## TASK INSTRUCTIONS:
From the RPC Plane observability page, list the name of every metric in the metrics reference whose type is given as Gauge.

(DOCUMENT EXTRACT Opens)

Observability¶
RPC Plane exposes Prometheus metrics and a health endpoint out of the box. No configuration needed.
Prometheus metrics¶
Metrics are served on :9401/metrics (configurable via server.metrics_listen).
Metrics reference¶
| Metric | Type | Labels | Description |
|---|---|---|---|
rpc_plane_requests_total |
Counter | method, provider, status |
Total requests handled |
rpc_plane_request_duration_seconds |
Histogram | method, provider |
Request latency |
rpc_plane_provider_health_score |
Gauge | provider |
Current health score (0.0–1.0) |
rpc_plane_provider_slot_height |
Gauge | provider |
Last observed slot height |
rpc_plane_slot_drift |
Gauge | provider |
Slots behind network tip |
rpc_plane_circuit_breaker_state |
Gauge | provider |
0=closed, 1=half-open, 2=open |
rpc_plane_failover_total |
Counter | from_provider, to_provider |
Failover events |
Prometheus scrape config¶
# prometheus.yml
scrape_configs:
- job_name: rpc-plane
static_configs:
- targets: ["localhost:9401"]
For Prometheus Operator (Kubernetes):
apiVersion: monitoring.coreos.com/v1
kind: ServiceMonitor
metadata:
name: rpc-plane
spec:
endpoints:
- port: metrics
interval: 15s
selector:
matchLabels:
app: rpc-plane
Health endpoint¶
Returns a JSON snapshot of each provider's current state: health score, slot height, slot drift, circuit state, latency.

(DOCUMENT EXTRACT Closes)
(RECORD SET Opens)

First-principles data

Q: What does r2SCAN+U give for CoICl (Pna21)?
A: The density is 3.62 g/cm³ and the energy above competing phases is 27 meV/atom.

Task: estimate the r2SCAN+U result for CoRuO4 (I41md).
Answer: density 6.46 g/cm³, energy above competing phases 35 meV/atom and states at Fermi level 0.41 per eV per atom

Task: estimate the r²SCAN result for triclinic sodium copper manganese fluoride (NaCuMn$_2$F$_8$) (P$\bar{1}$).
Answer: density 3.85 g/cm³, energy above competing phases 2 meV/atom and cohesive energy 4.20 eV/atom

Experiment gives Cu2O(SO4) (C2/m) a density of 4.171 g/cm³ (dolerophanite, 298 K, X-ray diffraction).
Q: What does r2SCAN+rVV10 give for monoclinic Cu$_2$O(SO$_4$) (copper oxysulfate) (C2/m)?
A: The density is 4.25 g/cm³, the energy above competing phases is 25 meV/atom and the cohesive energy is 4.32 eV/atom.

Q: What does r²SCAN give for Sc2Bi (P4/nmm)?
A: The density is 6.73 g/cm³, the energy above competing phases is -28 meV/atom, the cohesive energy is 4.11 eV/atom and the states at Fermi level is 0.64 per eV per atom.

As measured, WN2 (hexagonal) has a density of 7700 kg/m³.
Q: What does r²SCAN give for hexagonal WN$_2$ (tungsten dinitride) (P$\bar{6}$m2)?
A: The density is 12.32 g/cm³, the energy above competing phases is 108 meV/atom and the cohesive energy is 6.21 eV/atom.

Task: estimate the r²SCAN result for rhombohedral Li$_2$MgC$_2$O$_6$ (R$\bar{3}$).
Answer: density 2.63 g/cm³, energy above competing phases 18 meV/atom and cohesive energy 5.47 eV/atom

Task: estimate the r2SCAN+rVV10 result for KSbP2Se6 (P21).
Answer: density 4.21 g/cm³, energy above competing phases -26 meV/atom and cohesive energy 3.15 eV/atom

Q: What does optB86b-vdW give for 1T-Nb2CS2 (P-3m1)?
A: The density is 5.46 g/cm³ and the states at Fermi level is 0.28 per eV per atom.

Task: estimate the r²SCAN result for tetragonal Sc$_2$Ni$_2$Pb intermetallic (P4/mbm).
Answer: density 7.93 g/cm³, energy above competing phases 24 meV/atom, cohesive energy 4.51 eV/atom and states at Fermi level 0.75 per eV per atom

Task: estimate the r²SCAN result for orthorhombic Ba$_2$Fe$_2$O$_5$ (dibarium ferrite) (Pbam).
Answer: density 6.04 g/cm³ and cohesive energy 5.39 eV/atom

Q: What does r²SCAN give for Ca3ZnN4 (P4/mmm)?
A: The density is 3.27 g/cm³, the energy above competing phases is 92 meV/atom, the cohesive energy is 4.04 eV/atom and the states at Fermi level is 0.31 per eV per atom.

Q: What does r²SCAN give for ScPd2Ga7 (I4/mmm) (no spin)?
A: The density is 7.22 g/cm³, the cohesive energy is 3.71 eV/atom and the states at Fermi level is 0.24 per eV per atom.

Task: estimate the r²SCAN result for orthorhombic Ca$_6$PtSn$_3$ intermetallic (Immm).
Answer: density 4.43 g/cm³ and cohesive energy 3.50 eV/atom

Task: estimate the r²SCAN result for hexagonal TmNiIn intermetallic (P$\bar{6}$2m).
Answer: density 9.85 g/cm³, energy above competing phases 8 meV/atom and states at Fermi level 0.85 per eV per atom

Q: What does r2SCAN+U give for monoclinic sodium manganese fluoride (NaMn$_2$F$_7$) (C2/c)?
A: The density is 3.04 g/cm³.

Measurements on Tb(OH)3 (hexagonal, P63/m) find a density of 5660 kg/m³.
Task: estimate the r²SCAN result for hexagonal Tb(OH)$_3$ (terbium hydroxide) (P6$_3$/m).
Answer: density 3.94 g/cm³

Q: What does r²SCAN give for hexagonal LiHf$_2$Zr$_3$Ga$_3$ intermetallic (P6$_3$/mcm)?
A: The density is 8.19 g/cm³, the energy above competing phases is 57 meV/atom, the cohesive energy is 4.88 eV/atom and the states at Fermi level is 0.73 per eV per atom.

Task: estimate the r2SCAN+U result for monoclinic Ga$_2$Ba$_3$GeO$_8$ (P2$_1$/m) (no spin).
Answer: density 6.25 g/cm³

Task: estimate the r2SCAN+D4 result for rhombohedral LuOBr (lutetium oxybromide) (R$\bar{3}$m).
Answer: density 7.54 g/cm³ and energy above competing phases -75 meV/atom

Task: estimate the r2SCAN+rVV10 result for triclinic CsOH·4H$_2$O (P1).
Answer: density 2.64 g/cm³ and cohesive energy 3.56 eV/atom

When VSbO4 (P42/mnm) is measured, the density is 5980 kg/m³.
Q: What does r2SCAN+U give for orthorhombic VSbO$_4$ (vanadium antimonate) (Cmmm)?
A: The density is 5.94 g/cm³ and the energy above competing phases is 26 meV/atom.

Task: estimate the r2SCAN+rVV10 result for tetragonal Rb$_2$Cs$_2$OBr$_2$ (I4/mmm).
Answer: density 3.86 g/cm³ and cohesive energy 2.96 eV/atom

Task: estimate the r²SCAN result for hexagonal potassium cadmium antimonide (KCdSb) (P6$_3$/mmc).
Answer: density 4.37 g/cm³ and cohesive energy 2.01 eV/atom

(RECORD SET Closes)
(RECORD SET Opens)

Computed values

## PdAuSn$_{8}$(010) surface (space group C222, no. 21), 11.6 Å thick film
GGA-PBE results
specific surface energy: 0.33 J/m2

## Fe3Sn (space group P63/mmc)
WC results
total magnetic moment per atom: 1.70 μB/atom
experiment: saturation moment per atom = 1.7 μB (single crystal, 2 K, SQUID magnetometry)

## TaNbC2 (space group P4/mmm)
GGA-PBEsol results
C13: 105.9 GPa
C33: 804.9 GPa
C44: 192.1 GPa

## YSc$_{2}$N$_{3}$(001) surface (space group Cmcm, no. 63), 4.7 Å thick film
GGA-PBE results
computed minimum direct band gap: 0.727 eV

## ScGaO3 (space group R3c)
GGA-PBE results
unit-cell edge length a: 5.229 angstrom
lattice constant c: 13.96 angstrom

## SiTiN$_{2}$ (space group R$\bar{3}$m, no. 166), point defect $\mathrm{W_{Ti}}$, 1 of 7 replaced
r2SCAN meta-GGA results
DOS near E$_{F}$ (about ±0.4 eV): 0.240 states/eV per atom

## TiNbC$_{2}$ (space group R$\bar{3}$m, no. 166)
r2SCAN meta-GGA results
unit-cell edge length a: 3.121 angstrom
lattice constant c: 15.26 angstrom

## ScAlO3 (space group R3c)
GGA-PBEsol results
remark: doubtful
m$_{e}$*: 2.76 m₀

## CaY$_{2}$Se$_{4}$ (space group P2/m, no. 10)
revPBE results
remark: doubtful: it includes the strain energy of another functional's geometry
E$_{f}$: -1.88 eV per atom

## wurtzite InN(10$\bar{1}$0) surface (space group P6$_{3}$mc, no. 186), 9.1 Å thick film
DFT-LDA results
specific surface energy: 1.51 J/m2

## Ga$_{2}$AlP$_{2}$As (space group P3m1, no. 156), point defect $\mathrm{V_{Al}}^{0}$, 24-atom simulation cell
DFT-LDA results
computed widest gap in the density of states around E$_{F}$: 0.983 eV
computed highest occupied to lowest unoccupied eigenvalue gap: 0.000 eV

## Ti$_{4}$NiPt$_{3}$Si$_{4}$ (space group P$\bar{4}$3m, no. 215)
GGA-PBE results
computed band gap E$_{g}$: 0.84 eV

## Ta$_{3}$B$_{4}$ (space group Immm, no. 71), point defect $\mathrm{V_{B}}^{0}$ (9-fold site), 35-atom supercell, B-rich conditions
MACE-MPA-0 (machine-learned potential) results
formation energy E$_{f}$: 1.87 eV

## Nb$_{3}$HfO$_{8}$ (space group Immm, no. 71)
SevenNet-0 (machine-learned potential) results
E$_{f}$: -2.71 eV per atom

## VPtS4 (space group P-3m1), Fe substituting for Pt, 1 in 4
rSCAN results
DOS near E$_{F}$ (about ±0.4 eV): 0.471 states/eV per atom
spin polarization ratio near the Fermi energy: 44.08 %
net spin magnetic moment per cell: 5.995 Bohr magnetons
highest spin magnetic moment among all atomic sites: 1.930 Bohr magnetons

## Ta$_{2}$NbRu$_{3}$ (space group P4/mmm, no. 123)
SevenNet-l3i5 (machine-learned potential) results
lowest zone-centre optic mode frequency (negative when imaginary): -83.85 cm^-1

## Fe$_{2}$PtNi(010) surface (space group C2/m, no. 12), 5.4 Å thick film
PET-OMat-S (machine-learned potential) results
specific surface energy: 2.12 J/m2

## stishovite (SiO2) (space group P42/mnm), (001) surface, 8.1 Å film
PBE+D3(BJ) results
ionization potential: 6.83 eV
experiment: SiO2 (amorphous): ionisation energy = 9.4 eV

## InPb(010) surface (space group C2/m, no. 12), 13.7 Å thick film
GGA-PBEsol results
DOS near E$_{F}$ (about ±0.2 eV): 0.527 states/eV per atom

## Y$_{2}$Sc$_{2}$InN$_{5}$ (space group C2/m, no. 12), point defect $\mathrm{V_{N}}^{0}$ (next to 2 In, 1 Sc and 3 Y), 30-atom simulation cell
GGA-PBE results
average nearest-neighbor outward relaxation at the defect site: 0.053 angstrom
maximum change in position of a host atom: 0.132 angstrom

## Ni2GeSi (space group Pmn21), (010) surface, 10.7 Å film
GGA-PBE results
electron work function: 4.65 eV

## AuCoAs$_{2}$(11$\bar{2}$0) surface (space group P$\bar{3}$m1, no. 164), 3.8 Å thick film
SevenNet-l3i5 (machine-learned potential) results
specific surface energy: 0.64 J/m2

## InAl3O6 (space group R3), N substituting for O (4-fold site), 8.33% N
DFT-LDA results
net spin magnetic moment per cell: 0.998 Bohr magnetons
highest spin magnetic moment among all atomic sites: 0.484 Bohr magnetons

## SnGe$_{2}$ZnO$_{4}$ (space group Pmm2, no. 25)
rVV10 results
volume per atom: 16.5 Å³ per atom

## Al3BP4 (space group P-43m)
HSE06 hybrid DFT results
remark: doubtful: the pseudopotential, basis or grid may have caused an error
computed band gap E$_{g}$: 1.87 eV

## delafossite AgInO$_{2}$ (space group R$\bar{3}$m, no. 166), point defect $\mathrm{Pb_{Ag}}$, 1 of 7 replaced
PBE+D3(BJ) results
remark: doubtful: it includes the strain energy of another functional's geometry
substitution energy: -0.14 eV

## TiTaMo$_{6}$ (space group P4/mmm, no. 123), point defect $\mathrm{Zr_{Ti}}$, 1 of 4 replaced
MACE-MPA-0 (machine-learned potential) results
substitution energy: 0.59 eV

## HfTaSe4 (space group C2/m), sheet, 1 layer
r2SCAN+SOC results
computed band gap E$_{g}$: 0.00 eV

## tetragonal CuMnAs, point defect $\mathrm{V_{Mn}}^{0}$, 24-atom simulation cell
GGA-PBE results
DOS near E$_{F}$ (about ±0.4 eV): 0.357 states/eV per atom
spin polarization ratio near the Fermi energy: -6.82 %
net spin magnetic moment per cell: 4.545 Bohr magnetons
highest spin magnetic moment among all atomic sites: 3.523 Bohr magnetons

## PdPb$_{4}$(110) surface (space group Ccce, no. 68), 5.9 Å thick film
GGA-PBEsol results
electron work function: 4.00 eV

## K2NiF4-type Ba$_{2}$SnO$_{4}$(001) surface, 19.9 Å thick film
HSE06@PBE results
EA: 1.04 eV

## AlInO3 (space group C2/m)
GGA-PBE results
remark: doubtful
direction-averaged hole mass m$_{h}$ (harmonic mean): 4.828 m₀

(RECORD SET Closes)

## WRITTEN REPLY:
rpc_plane_provider_health_score
rpc_plane_provider_slot_height
rpc_plane_slot_drift
rpc_plane_circuit_breaker_state